◆ **WORK ORDER**:
From the entries below, transcribe exactly the lines between the line holding "constant a 10.61" and the line holding "-0.5% in the", inclusive; skip all other lines.

◆ **DATA IN THIS EXERCISE**:
Calculated properties

Crystal	Space group	System	Theory	Remark	Result	experiment
Zn2Pb3STe4	Cm	-	r²SCAN	doubtful: two programs disagree under PBEsol	lattice constant a 14.25 Å; β of the conventional cell 120.3 °	-
CdCs2GeCl6	Fm-3m	-	HSE06	-	lattice constant a 10.61 Å; density 3.693 g/cm³; mean distance to the nearest neighbour 2.870 Å	-
SrPdCuGe2	I-4m2	at 8 GPa	r²SCAN	-	lattice constant a 4.219 Å; lattice constant c 9.978 Å; density 7.533 g/cm³; mean distance to the nearest neighbour 2.609 Å; shortest distance from Cu to its first shell of neighbours 2.453 Å; longest distance from Cu to its first shell of neighbours 2.453 Å	-
AgAsS	Pnma	-	PBEsol	-	lattice constant a 11.86 Å; lattice constant b 3.885 Å; lattice constant c 5.913 Å; density 5.239 g/cm³; mean distance to the nearest neighbour 2.324 Å	-
VF4	P21/c	-	r2SCAN+rVV10	-	lattice constant a 5.207 Å; lattice constant b 4.909 Å; lattice constant c 5.315 Å; density 3.515 g/cm³; mean distance to the nearest neighbour 1.806 Å; β of the conventional cell 118.0 °	density = 3.15 g/cm³ (293 K, pyknometry)
Pb5C4Ge	I-4m2	ε_biax = -0.5% in the (001) plane	r²SCAN	-	lattice constant a 3.825 Å; lattice constant c 28.79 Å; density 9.121 g/cm³; mean distance to the nearest neighbour 2.356 Å; shortest distance from C to its first shell of neighbours 2.312 Å; longest distance from C to its first shell of neighbours 2.336 Å	-
SnTlScBr6	P312	under uniaxial strain of +1.5% in the [1-100] direction	r²SCAN	-	lattice constant a 7.422 Å; lattice constant c 6.951 Å; density 4.299 g/cm³; mean distance to the nearest neighbour 2.771 Å; shortest distance from Sc to its first shell of neighbours 2.662 Å; longest distance from Sc to its first shell of neighbours 2.670 Å	-
Rb2PtS2	Immm	-	r²SCAN	-	lattice constant a 3.651 Å; lattice constant b 7.329 Å; lattice constant c 9.886 Å; density 5.401 g/cm³; mean distance to the nearest neighbour 2.784 Å	a = 3.64, b = 7.33, c = 9.87 Å (diffraction, on the paper's own axes)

◆ **TASK ANSWER**:
CdCs2GeCl6	Fm-3m	-	HSE06	-	lattice constant a 10.61 Å; density 3.693 g/cm³; mean distance to the nearest neighbour 2.870 Å	-
SrPdCuGe2	I-4m2	at 8 GPa	r²SCAN	-	lattice constant a 4.219 Å; lattice constant c 9.978 Å; density 7.533 g/cm³; mean distance to the nearest neighbour 2.609 Å; shortest distance from Cu to its first shell of neighbours 2.453 Å; longest distance from Cu to its first shell of neighbours 2.453 Å	-
AgAsS	Pnma	-	PBEsol	-	lattice constant a 11.86 Å; lattice constant b 3.885 Å; lattice constant c 5.913 Å; density 5.239 g/cm³; mean distance to the nearest neighbour 2.324 Å	-
VF4	P21/c	-	r2SCAN+rVV10	-	lattice constant a 5.207 Å; lattice constant b 4.909 Å; lattice constant c 5.315 Å; density 3.515 g/cm³; mean distance to the nearest neighbour 1.806 Å; β of the conventional cell 118.0 °	density = 3.15 g/cm³ (293 K, pyknometry)
Pb5C4Ge	I-4m2	ε_biax = -0.5% in the (001) plane	r²SCAN	-	lattice constant a 3.825 Å; lattice constant c 28.79 Å; density 9.121 g/cm³; mean distance to the nearest neighbour 2.356 Å; shortest distance from C to its first shell of neighbours 2.312 Å; longest distance from C to its first shell of neighbours 2.336 Å	-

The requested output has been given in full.